> [Work instructions]:
Using only the article on data virtualization, decide whether each statement below agrees with it. Please answer yes or no for each and quote the deciding words exactly.
1. Traditional data integration can be done without a data warehouse.
2. General Motors crushed the EV1 cars it had rounded up from their owners.
3. Hybrid cars are incompatible with existing infrastructure.

> [Excerpt to read]:

As seen on TDWI.org
With so much data in so many places, how can you quickly connect to the sources you need? Data virtualization may be the answer.
In a world where yesterday’s data is like yesterday’s news and users are accustomed to finding out “what’s happening right now” via social media drive-by platforms such as Twitter, virtualization is quickly becoming the ideal data management strategy.
Traditional data integration requires building a data warehouse and moving enterprise data to it on a periodic basis. Today’s modern data virtualization capabilities connect directly to live databases and pull information “just in time.” This solution delivers real-time results without the costs and delays of a complex ETL (extract, transform, and load) project. Business users now accustomed to instant real-time access to data in their consumer lives expect the same experience from their enterprise systems. Generation Y employees who have accessed the Internet from an early age are often surprised that ETL technologies are used to move data to a data warehouse before it can be analyzed, so business reports are delivering yesterday’s data.
OLTP versus OLAP
The current thinking is that online transaction processing (OLTP) and online analytical processing (OLAP) require radically different technology stacks running on separate physical servers. Before you can analyze data, you must use ETL to copy it from your OLTP to your OLAP system. If users want a dashboard that displays key metrics from different systems, a data warehouse must be built with ETL technologies to move all this data into one place. Although this assumption was absolutely true in the 90s, the 1,000-fold increase in processing power we’ve experienced gives us the opportunity to evaluate new possibilities.
What We Can Learn From GM’s EV1
In the late 90s, General Motors introduced an electric car called the EV1 capable of cruising at highway speeds. It was a revolutionary design that could have changed the world, kept GM as the top global car manufacturer, and perhaps prevented the need for a government bail-out a decade later. After selling over 400 million gas-powered cars, GM was afraid of disrupting its own market. Not only did the auto maker abandon the program, they actually rounded up the cars from their owners and crushed them to eliminate the idea from our collective memory. This innovation had so much potential to disrupt the status quo that the then No.1 car manufacturer could not take the risk. Several years later, Toyota rolled out the Prius Hybrid and went on to become the No.1 global car manufacturer. Hybrid cars are now paving a path to zero-emission vehicles running on electric engines that move us toward a future where we no longer need to burn fossil fuels to get to work.
Data Virtualization Provides a Hybrid Approach
Hybrid cars use both electric and gas engines to give us long range and electric efficiency yet are still compatible with existing infrastructure. Data virtualization delivers OLAP capabilities on top of existing OLTP databases to deliver something amazing. In addition to delivering results in real time, there are several other advantages. A virtualized approach makes data integration agile. You can avoid the costs and risk of a long-term, waterfall-style systems development life cycle that might deliver the wrong thing too late. In contrast, you can deliver a virtualized data mart over the weekend with a limited set of data and add more information based on feedback, thus providing a minimally viable product with little investment that will please users by delivering a solution in record time.

> [Supplied data]:
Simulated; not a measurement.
{"formula": "Ba2TiOF6", "space_group": "Cc", "property": "point defect", "of": {"defect": "Ba vacancy", "site": ["Ba", "4a", 0, 0.1203, 0]}, "method": {"name": "r²SCAN supercell at one k-point, searched from several starting structures in PBEsol, corrected for its size, and set against HSE06's band edges", "program": "VASP 6.6.1, with our DFT code for the band edges and the permittivity, and pydefect 0.10.1 for the correction", "known_error": "This sort of defect wasn't checked systematically, but donors' levels deeper than 0.1 eV were 0.4 eV from measured ones on average, and anion vacancies' 0.6 eV, and localised holes were up to 0.8 eV too deep; formation energies were 0.5 eV off for Schottky and Frenkel pairs, nearly all in halides, and a like calculation of neutral oxygen vacancies was 0.8 eV off."}, "notes": ["The remaining notes are on the crystal's structure and ground state.", "In a wide-gap oxide of Ti, V, Nb, Ta, Mo or W, the gap in r²SCAN is typically 0 to 15% below the measured edge of absorption, by our tests."], "caution": "Some of these results are doubtful; see the notes after them.", "structure": {"cell": {"a": 11.411, "b": 9.306, "c": 7.224, "beta": 126.73}, "sites": [["Ba", "4a", 0, 0.1203, 0], ["Ba", "4a", 0.2027, 0.3265, 0.655], ["Ti", "4a", 0.3767, 0.0063, 0.569], ["O", "4a", 0.3723, 0.0632, 0.7934], ["F", "4a", 0.0018, 0.1456, 0.3719], ["F", "4a", 0.0584, 0.4053, 0.1771], ["F", "4a", 0.1872, 0.0863, 0.8903], ["F", "4a", 0.2814, 0.1823, 0.3906], ["F", "4a", 0.3165, 0.4585, 0.0477], ["F", "4a", 0.4769, 0.1687, 0.209]], "relaxed_in": "r²SCAN", "starting_structure": "a measured one from the Crystallography Open Database"}, "values": {"host_band_gap_eV": 5.86, "stable_charges": [2, 1, -1, -2], "further_charges_may_be_stable": true, "transition_levels": [{"charges": "+2/+1", "above_valence_band_eV": 0.75, "below_conduction_band_eV": 5.11}, {"charges": "+1/-1", "above_valence_band_eV": null, "below_conduction_band_eV": null}, {"charges": "-1/-2", "above_valence_band_eV": 2.42, "below_conduction_band_eV": 3.44, "kind": "hole localised at the defect"}], "formation_energy_with_fermi_level_at_valence_band_top_eV": {"+2": 2.75, "+1": 3.5, "0": 4.93, "-1": 6.29, "-2": 8.71}, "formation_energy_with_fermi_level_in_mid_gap_eV": 2.85, "growth_for_these_energies": {"favours_the_defect": "most", "chemical_potentials_from_elements_at_0_K_eV": {"Ba": -7.05}, "in_equilibrium_with": ["the phases into which the crystal would decompose, in its place", "O₂ gas at 1000 K and 1 bar", "solid BaF₂ from the Materials Project", "solid BaTiOF₄ from the Materials Project", "solid BaTiF₆ from the Materials Project"]}, "opposite_growth": {"chemical_potentials_from_elements_at_0_K_eV": {"Ba": -3.35}, "in_equilibrium_with": ["the phases into which the crystal would decompose, in its place", "solid BaF₂ from the Materials Project", "solid BaTiOF₄ from the Materials Project", "solid Ti₂O₃ from the Materials Project", "solid BaTiF₅ from our own calculations"], "adds_to_formation_energy_eV": 3.7}, "unpaired_electrons": {"+2": 0, "+1": 1, "-1": 1, "-2": 0}, "capture_of_a_carrier": {"charge_before": -1, "captures": "electron", "zero_phonon_line_eV": 3.44, "relaxation_energy_eV": 2.36, "mean_phonon_energy_meV": 49, "huang_rhys_factor": 48.6, "classical_barrier_to_nonradiative_capture_eV": 0.12, "emission_peak_if_radiative_eV": 1.08, "emission_width_at_300_K_eV": 0.93}}, "ground_state": {"method": "r²SCAN", "program": "our DFT code", "energy_above_hull_meV_per_atom": 7, "magnetic_order": "none"}, "notes_on_the_results": {"notes": ["Charges from +4 to −2 were calculated, in a supercell of 80 atoms whose images lie 11.4 Å apart. There, at one mean-value k-point, away from Γ, VASP relaxed 62 defect structures with PBEsol, and then, with r²SCAN, the best at each charge that the defect held. A relaxation stops, often at its first step in the second functional, once it is predicted to gain under 4 meV more in the first or 8 meV in the second, and that gain is counted. One that runs out of steps may have up to 50 meV left. The size correction (after Kumagai and Oba) uses a static permittivity of 10.6 to 13.0 by axis. Of two sites it is on the one that is lowest at a charge of −2, by 0.33 eV in PBEsol. Its other charges were started only there, and on another site its levels may differ.", "Aligned by the mean electrostatic potential, HSE06's valence-band top lies 0.86 eV below r²SCAN's, and its conduction-band bottom 0.58 eV above r²SCAN's, whose gap is 4.42 eV with the supercell's settings. Unless it is said below, a deep level stays put while those edges move, so its depth changes by that edge's shift.", "The level (+1/−1) isn't settled, since if the localised hole comes out too deep, it comes out too near the valence band. The crossing (+1/−2) doesn't depend on that, and lies 1.74 eV above the valence-band top. At the level (−1/−2) the hole is localised on a pair of F that were 2.77 Å apart. Its energy is taken from the orbital that it empties, in the distorted cell with that orbital filled, since r²SCAN would spread it out, and moves with the valence-band top from r²SCAN to HSE06.", "At a charge of −2, its 10 nearest F (at first 2.65 to 3.00 Å away) move by 0.1 to 0.6 Å outwards. At a charge of +1, with one unpaired electron and 80% of the atoms' spin on one O, one F atom nearby moves 1.2 Å away from the site, and then has 1 O at 1.47 Å, while 2 other F atoms move 0.6 Å. At a charge of +2, one F atom nearby moves 1.3 Å, and then has 1 O at 1.46 Å, while one other F atom moves 1.2 Å away from the site, and 4 atoms have between them formed 2 F–O bonds of 1.46 Å. At a charge of −1 the defect has the localised hole. It is shared by two F, which close from 2.77 to 2.02 Å and hold 48% of its orbital each.", "At a charge of 0 it or the atoms near it can rearrange, but the best such structure that was found misses being stable by 0.04 eV where it comes nearest: one F atom nearby moves 1.2 Å away from the site, and then has 1 O at 1.47 Å.", "These energies put the crystal 7 meV per atom above its competing phases of other formulas, which is within the functional's error, so it is taken as level with them, which narrows the chemical potentials' range or fixes them.", "At a charge of −1 the defect can capture an electron from the conduction-band bottom, which frees 3.44 eV. The atoms then move, by 5.1 amu^½ Å in mass-weighted distance, and give 2.36 eV to phonons, so the emission peaks at 1.08 eV. Of that relaxation, 0.46 eV is the correction for the cell's size, mostly for the ions' polarisation beyond it. The motion and its forces are only those within the cell. By the forces that set off that motion, the phonons' mean energy is 49 meV, and so the Huang–Rhys factor is 49. That makes the band 0.80 eV wide at half its height in the cold, and 0.93 eV at 300 K. The two states' parabolas cross 0.12 eV up, which is the classical barrier to capture without light. Any error in HSE06's gap passes into these energies. Stiff modes rule the phonons' mean energy, so the Huang–Rhys factor is a lower bound. The electron is taken from its band's edge, though by this method it first traps itself in this crystal, by 1.29 eV, which would lower the zero-phonon line by as much. In our tests in GaN, this method's emission peaks were 0.15 to 0.9 eV too low.", "At a charge of +4, +3, +2 and 0 at least one starting structure didn't settle, or rearranged the whole cell, and is left out. At a charge of 0 or above, the vacancy's holes can bond the anions around it in many ways. So further starting structures brought those anions together, or moved one towards the empty site. The most promising new structures, if any, were also relaxed in r²SCAN, and count where it finds them clearly lower. A still lower one isn't ruled out.", "By this method a hole also traps itself in the perfect crystal, by 1.62 eV, so no more than the rest of its depth binds it to the defect.", "These numbers aren't settled, and are only for information. Counted from the valence-band top, the runs put the level (+1/−1) at 1.40 eV.", "With the Fermi level at the valence-band top, the formation energy is 3.78 eV at a charge of +4. By these runs that charge is never stable, and in a larger cell the defect may not keep it.", "F₂ and O₂ are taken as no richer than at 1000 K and 1 bar, and all else is at 0 K. With the Fermi level less than 1.51 eV below the conduction-band bottom its energy is below zero, so it would form until it had pushed the Fermi level back.", "The level (+2/+1) lies inside r²SCAN's own valence band, and would leave the gap if it moved with that edge to HSE06's. By this method, the last hole at a charge of +2 is bound hardly more deeply, if at all, than one that traps itself in the perfect crystal, which gains 1.62 eV with its self-interaction avoided. So it may belong or pass to the host, and that charge may not be stable. Only the nearest neighbours are listed, so longer bonds may be left out. In such a compound of Ti, HSE06's gap may be too wide as well as too narrow, and the levels' depths err with it. The edges' error also passes into the formation energies of charged states, and of those with a shallow or localised carrier."]}, "run_times": {"this_property": ["Our DFT code, r²SCAN single point (20 atoms, 32 k-points): 17 s on 4 vCPUs (AMD EPYC).", "Our DFT code, HSE06 single point with band energies (20 atoms, 18 k-points, bands at 2 k-points): 73 s on 16 vCPUs (AMD EPYC).", "Our DFT code, r²SCAN single point with band energies (20 atoms, 60 k-points, bands at 4 k-points): 47 s on 4 vCPUs (AMD EPYC).", "Our DFT code, r²SCAN DFPT Γ-point phonons, permittivity and Born charges with their ground state (20 atoms, 32 k-points, further k-points of its own for the field's response): 53 s on 16 vCPUs (AMD EPYC).", "pydefect, finite-size charge corrections, 37 runs: 2 to 3 s each on 4 vCPUs, summing to 87 s.", "Its runs, timed or not, include those on the perfect crystal, and any on an element, but not those behind its hull of competing phases."]}}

> [Exercise response]:
1. No: "Traditional data integration requires building a data warehouse"
2. Yes: "they actually rounded up the cars from their owners and crushed them"
3. No: "are still compatible with existing infrastructure"